Required work:
Somewhere below are a line with "When Zn3Cu (#47)" and a later line with "When CrCo2Ga (#139)". Output exactly those lines and all lines between them.

Saved entries:
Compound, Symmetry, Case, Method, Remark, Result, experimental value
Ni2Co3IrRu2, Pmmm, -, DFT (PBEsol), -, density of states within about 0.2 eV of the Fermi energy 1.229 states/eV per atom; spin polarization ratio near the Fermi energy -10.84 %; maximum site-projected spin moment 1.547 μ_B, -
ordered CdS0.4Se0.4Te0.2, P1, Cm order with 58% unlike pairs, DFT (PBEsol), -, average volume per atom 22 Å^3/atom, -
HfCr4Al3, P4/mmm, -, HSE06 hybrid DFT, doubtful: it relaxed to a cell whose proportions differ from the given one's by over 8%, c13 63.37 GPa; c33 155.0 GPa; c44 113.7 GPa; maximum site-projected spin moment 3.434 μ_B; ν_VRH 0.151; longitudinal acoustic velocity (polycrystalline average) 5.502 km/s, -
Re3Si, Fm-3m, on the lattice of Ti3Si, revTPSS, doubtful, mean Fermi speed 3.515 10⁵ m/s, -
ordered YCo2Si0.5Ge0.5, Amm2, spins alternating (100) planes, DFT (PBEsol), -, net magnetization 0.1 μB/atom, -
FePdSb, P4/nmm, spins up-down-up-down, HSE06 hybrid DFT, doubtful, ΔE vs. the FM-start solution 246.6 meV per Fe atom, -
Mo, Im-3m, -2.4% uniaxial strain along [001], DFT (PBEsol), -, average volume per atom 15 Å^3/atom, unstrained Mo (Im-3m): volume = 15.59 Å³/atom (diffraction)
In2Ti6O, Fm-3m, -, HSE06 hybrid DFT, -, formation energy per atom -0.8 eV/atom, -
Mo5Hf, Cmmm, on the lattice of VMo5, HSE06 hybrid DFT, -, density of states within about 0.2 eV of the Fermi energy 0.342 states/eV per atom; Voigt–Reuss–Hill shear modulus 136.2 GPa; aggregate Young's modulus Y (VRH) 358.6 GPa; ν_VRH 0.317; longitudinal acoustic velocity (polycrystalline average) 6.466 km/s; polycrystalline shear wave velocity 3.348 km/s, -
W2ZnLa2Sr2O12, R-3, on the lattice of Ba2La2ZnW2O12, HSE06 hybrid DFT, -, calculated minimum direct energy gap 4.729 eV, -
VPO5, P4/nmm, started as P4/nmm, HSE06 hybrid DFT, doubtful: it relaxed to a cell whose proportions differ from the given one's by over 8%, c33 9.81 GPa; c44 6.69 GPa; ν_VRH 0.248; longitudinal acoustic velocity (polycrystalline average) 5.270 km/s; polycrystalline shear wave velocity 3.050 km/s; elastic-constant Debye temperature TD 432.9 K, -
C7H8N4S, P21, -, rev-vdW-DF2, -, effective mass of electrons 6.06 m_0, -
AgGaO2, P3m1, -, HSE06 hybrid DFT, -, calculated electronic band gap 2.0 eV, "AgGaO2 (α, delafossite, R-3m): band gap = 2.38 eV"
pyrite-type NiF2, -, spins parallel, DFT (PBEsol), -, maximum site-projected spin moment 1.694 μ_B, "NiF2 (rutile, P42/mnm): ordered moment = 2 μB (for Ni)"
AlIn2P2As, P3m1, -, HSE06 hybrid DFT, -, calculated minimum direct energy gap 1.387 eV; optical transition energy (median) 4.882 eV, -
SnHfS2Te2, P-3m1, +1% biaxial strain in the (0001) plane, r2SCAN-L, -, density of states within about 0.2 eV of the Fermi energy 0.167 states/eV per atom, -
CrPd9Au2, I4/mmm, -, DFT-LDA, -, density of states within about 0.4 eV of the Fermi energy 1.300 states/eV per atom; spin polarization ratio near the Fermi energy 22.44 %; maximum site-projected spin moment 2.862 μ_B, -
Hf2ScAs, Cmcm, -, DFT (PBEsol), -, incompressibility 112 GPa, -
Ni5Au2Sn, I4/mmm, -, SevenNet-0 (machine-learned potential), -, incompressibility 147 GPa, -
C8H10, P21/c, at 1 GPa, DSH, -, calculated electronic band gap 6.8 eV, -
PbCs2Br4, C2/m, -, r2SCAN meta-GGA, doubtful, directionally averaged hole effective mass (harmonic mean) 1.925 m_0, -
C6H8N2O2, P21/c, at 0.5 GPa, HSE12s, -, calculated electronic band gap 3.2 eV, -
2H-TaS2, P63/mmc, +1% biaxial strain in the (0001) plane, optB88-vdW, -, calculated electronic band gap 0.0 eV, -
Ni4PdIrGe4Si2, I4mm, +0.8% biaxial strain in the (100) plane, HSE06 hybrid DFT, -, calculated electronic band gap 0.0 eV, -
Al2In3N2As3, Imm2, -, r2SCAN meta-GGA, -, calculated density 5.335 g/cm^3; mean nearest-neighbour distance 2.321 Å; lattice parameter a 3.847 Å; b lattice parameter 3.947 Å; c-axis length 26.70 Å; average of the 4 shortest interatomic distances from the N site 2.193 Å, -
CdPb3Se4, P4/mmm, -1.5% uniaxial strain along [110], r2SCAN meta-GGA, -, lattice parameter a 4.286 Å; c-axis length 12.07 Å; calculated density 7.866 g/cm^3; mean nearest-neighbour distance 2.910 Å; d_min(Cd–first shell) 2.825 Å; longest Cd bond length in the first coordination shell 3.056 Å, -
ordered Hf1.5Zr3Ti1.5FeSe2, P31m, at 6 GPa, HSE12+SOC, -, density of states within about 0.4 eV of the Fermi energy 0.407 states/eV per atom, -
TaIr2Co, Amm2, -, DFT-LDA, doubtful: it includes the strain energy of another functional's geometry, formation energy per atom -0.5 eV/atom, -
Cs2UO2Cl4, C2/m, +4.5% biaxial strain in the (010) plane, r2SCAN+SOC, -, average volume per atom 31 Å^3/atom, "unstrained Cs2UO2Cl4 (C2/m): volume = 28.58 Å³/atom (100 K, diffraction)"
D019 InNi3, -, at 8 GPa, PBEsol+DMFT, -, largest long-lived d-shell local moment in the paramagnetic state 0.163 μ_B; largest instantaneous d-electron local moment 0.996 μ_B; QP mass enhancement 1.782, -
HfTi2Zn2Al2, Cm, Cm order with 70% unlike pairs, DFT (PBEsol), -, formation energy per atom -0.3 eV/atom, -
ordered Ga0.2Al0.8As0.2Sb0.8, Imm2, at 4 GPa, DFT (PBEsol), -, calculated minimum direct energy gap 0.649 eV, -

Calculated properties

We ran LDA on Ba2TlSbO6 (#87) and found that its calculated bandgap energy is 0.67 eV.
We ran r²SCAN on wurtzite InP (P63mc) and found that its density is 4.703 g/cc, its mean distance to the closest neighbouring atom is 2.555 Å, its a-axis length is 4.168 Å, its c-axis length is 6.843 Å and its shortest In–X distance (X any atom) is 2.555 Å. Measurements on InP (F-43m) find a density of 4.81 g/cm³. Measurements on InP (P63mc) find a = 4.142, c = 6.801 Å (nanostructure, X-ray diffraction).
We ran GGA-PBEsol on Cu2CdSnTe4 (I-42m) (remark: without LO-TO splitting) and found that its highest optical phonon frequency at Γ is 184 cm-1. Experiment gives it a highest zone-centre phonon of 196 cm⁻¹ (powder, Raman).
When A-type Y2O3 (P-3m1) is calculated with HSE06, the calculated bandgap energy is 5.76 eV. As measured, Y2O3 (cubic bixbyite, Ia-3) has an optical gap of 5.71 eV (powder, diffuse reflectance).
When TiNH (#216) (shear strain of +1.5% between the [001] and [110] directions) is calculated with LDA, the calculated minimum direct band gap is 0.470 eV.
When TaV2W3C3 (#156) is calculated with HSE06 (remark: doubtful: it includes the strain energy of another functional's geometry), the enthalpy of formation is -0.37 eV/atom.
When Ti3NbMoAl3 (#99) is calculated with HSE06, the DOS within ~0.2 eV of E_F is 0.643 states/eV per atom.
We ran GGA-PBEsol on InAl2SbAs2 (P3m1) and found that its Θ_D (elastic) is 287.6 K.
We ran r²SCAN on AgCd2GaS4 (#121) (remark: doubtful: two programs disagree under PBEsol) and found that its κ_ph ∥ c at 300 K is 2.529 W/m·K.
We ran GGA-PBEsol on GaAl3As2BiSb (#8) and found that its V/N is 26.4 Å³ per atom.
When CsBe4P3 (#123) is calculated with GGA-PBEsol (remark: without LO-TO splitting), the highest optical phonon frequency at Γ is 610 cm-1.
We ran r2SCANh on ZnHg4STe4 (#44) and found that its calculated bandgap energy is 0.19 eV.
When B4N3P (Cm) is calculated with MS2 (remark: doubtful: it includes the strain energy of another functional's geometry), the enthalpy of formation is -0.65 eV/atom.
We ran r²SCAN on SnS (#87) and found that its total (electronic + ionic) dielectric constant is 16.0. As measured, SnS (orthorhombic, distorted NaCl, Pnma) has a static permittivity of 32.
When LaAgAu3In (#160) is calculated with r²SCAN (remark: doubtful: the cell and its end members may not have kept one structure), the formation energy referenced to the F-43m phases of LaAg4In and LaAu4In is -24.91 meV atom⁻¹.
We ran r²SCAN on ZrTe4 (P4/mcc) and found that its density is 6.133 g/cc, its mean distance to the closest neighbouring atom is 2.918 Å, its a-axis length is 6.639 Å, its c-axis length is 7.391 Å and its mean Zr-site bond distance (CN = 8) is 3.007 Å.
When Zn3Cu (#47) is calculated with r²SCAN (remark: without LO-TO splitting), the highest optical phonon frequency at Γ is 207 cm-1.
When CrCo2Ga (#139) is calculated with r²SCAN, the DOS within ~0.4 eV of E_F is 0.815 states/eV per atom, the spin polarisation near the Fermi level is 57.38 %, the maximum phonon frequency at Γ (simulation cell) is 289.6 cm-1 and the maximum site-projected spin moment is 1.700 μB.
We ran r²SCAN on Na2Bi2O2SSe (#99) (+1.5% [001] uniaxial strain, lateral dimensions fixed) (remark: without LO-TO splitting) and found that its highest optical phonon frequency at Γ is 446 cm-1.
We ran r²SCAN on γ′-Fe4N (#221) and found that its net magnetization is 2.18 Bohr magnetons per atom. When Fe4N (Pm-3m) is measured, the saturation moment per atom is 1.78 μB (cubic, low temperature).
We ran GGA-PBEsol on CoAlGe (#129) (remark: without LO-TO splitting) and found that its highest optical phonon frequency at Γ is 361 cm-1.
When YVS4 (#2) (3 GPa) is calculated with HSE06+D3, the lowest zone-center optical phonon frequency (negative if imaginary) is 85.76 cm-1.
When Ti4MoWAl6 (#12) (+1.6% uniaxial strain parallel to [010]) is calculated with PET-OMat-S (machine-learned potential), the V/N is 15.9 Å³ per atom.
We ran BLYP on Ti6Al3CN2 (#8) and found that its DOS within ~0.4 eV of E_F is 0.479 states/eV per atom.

Expected output:
When Zn3Cu (#47) is calculated with r²SCAN (remark: without LO-TO splitting), the highest optical phonon frequency at Γ is 207 cm-1.
When CrCo2Ga (#139) is calculated with r²SCAN, the DOS within ~0.4 eV of E_F is 0.815 states/eV per atom, the spin polarisation near the Fermi level is 57.38 %, the maximum phonon frequency at Γ (simulation cell) is 289.6 cm-1 and the maximum site-projected spin moment is 1.700 μB.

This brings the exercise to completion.